===== PASSAGE TO READ

I looked into it and by commenting a single line out in Zend/zend.c this can be archieved with set_error_handler()

--- Zend/zend.c~	Wed Jun 12 22:35:11 2002
+++ Zend/zend.c	Wed Jun 12 22:36:01 2002
@@ -682,7 +682,7 @@
 		zend_error_cb(type, error_filename, error_lineno, format, args);
 	} else switch (type) {
 		case E_ERROR:
-		case E_PARSE:
+		/* case E_PARSE: User-space can handle this ok. */
 		case E_CORE_ERROR:
 		case E_CORE_WARNING:
 		case E_COMPILE_ERROR:

I have unsuccessfully tried to hang myself with this rope at the moment.

Handler has to be installed before there are any parse errors. It just won't work other way :). This means that it can't capture any errors in main level but it can do it for any included file. This also means that any errors in handler itself or code that installs it can't cause any recursive loop.

I just can't figure out, how to break things with this (except maybe some script which expect that no parse errors are sent to the handler)

Perhaps someone of you guys know a way to mess things up if I do this?

There's a comment a few lines below the patch point which says:
/* The error may not be safe to handle in user-space */
and forces zend_error_cb() to handle E_PARSE and other fatal errors. Perhaps the comment is out of date since there is another comment at the place where errors are actually handled:
 /*case E_PARSE: the parser would return 1 (failure), we can bail out nicely */

Other fatal errors (E_ERROR,E_COMPILE_ERROR,E_USER_ERROR) cause zend_bailout() (I don't even know what this function does) etc. but E_PARSE is handler like any warning or notice there.

==========

AIM OF THE EXERCISE - According to the message about handling parse errors in Zend/zend.c, when does the handler have to be installed?

===== DATA FOR REVIEW

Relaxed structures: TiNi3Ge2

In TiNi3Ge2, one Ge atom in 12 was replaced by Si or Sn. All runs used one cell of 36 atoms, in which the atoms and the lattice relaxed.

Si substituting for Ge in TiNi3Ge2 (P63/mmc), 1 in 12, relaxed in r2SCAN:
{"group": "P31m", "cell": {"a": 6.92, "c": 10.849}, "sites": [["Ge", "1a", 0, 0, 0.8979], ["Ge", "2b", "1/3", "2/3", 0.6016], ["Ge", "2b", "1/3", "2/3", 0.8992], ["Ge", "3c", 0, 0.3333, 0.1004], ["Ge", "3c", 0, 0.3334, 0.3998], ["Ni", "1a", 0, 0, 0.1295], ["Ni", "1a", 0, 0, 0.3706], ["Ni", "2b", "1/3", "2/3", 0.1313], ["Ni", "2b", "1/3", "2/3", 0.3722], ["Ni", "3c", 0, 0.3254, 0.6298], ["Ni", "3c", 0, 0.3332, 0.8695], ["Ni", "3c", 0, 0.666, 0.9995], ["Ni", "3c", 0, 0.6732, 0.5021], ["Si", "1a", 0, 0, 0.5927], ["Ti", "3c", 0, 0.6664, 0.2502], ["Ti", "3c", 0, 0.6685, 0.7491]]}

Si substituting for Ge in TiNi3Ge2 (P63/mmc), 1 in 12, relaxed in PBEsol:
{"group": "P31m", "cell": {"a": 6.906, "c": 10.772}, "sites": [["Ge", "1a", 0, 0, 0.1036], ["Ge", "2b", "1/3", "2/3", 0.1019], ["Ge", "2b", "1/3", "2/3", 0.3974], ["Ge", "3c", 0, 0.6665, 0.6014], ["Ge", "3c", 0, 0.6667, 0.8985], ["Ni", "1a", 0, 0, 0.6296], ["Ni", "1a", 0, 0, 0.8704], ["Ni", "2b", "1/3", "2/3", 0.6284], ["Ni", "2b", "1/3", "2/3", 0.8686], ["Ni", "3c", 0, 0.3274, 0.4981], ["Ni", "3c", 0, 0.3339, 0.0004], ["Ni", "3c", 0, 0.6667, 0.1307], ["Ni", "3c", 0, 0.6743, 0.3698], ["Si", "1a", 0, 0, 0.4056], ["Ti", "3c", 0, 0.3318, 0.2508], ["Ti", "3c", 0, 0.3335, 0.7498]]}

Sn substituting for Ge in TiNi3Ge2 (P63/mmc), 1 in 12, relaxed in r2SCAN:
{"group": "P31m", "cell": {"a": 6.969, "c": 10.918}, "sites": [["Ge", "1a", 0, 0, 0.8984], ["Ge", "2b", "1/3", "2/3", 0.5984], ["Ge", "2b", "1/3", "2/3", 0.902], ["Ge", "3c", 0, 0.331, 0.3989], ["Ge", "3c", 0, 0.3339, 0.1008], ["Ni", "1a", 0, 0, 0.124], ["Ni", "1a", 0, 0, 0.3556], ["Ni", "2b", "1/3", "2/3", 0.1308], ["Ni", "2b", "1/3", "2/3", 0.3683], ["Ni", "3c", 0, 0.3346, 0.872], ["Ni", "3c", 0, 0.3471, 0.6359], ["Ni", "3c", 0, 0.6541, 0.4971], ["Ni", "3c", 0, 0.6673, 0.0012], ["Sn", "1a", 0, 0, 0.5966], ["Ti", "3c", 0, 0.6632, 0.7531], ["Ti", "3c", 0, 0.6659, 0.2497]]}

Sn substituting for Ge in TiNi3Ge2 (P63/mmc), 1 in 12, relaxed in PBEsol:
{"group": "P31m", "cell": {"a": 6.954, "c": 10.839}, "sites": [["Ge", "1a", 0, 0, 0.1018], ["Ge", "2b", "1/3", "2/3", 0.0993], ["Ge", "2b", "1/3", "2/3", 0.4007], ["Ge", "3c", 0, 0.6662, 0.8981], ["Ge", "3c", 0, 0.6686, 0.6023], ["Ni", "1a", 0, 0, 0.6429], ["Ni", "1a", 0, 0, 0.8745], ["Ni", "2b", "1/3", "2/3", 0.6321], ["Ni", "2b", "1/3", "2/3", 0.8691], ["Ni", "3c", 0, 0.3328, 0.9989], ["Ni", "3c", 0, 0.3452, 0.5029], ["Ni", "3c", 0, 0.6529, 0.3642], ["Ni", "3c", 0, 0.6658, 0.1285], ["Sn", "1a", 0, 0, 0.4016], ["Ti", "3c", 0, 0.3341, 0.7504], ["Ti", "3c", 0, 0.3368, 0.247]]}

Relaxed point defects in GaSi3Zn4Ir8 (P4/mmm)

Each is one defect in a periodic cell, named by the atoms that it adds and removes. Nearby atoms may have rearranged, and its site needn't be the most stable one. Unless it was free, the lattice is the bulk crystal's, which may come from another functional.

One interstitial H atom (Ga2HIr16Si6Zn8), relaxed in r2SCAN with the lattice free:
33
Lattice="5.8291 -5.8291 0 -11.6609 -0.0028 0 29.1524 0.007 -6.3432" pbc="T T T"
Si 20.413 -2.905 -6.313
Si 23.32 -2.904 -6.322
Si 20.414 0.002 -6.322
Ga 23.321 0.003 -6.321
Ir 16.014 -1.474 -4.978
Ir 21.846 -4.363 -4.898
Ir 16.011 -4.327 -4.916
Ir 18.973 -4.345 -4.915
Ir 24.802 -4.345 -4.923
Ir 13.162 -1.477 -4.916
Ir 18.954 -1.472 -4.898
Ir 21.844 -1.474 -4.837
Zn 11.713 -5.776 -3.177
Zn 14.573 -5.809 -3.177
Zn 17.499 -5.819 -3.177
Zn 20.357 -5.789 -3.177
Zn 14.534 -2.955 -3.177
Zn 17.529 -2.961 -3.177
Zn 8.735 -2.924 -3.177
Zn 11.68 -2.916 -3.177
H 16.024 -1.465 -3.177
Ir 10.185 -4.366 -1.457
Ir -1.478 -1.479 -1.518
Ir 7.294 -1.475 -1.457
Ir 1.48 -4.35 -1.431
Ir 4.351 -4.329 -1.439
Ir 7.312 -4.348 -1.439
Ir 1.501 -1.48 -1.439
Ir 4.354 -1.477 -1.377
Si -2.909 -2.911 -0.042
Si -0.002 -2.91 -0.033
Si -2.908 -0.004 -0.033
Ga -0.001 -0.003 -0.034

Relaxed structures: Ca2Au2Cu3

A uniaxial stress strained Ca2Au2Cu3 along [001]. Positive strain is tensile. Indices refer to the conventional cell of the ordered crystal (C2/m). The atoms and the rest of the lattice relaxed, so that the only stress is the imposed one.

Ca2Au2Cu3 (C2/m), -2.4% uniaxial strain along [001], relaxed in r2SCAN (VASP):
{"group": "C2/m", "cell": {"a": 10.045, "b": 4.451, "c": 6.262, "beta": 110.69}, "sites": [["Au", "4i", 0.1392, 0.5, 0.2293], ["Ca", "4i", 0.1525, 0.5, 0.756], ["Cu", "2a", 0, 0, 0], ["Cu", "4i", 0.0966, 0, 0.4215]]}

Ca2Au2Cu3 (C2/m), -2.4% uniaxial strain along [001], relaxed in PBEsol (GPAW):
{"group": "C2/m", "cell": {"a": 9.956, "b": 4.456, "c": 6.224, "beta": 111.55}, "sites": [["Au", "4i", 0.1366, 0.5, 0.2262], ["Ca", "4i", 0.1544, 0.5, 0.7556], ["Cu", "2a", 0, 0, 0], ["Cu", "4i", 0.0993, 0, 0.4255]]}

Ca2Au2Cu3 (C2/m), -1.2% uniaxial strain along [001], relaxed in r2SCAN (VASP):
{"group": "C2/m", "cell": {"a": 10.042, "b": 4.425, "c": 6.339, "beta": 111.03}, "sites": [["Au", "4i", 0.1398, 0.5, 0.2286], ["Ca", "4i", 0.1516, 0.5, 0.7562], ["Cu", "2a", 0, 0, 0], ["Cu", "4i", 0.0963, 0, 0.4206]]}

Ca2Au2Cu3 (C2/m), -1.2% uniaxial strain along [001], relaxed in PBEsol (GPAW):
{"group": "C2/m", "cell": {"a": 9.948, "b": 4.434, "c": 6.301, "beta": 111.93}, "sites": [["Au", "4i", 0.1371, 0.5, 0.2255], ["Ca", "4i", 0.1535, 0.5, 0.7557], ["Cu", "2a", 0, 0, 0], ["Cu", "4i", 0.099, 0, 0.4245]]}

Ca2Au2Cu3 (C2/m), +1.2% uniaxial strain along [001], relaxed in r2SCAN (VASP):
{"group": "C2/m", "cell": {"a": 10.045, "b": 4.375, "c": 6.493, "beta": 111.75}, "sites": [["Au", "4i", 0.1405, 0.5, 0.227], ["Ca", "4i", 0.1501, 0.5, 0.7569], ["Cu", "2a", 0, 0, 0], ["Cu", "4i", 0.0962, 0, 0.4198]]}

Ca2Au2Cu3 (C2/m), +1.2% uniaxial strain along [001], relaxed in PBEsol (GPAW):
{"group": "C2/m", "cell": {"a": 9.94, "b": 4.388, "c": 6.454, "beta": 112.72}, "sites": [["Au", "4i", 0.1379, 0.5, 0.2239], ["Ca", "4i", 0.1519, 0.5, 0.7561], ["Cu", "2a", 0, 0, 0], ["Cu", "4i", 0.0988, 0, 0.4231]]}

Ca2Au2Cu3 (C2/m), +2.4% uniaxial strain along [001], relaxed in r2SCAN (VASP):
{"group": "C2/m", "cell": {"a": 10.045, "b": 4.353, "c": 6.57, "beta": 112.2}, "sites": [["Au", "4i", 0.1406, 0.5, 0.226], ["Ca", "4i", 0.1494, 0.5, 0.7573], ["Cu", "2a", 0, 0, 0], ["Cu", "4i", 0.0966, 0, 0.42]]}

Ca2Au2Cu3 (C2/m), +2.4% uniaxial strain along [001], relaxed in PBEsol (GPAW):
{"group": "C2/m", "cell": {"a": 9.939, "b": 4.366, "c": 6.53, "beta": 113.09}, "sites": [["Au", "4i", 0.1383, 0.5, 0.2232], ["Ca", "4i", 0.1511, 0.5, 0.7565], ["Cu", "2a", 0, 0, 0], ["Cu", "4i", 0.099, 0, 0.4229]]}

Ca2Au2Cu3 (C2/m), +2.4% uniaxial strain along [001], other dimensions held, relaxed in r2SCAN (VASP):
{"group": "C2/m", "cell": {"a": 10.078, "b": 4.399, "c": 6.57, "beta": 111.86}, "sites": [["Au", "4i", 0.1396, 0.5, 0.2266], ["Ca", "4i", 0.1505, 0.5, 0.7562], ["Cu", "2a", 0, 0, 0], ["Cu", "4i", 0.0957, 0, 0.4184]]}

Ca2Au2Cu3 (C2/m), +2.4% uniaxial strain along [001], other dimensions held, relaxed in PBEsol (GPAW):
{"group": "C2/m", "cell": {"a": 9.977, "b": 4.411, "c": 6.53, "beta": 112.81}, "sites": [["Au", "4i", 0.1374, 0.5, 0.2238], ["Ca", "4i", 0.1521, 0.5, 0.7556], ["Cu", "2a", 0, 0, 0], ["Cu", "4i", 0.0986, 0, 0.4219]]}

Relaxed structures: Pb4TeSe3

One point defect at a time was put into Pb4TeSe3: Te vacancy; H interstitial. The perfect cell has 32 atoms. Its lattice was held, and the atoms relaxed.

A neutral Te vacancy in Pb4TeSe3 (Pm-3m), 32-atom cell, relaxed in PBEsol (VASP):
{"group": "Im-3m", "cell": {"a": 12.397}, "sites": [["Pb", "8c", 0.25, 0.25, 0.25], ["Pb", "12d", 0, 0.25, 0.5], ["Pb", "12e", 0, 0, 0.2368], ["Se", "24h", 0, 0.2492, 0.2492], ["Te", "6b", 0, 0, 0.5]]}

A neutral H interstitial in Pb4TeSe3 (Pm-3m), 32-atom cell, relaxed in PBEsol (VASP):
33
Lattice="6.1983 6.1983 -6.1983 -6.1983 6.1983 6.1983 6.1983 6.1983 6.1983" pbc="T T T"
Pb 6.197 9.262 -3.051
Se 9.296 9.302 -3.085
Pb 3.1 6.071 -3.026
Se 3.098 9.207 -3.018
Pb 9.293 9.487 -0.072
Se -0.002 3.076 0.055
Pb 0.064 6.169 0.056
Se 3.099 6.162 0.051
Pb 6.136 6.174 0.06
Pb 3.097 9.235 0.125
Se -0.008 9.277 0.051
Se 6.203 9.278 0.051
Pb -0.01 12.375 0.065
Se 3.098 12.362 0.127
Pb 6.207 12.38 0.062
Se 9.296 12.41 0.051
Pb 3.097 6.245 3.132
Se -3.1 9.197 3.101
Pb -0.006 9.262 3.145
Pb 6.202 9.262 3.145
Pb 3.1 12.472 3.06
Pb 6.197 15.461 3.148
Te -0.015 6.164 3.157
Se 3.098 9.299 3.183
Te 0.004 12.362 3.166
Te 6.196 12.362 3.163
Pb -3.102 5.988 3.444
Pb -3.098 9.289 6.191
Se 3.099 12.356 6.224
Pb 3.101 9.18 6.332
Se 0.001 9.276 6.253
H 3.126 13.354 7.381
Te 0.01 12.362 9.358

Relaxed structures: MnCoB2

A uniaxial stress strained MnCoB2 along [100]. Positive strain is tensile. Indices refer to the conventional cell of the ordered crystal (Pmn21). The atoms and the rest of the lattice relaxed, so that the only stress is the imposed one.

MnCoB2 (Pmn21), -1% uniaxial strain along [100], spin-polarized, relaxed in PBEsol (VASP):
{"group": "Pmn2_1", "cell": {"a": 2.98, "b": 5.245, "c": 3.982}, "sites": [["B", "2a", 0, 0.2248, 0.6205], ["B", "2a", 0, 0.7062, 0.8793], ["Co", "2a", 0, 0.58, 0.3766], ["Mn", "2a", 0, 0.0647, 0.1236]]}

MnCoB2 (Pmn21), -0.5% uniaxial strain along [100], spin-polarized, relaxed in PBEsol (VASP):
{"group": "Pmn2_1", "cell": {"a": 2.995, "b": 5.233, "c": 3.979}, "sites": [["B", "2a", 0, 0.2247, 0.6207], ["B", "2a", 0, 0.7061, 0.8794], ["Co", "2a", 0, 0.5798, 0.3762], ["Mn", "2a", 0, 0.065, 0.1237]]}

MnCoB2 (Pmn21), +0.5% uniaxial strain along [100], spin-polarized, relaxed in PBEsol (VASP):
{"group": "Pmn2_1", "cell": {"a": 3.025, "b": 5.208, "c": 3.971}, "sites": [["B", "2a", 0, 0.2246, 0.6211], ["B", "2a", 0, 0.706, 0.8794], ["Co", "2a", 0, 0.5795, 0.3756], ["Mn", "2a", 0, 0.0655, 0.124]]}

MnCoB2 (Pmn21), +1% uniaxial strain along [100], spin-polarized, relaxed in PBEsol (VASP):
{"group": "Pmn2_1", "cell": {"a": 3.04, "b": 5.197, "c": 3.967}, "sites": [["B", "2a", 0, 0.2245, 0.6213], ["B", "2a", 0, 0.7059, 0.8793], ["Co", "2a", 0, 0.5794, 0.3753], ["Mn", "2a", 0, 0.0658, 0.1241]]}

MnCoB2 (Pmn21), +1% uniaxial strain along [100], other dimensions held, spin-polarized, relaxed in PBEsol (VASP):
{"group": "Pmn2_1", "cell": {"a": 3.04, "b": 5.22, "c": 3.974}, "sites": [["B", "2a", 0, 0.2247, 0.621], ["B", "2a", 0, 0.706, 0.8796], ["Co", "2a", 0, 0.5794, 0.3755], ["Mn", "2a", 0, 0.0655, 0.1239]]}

==========

RESPONSE TO THIS TASK - Before there are any parse errors.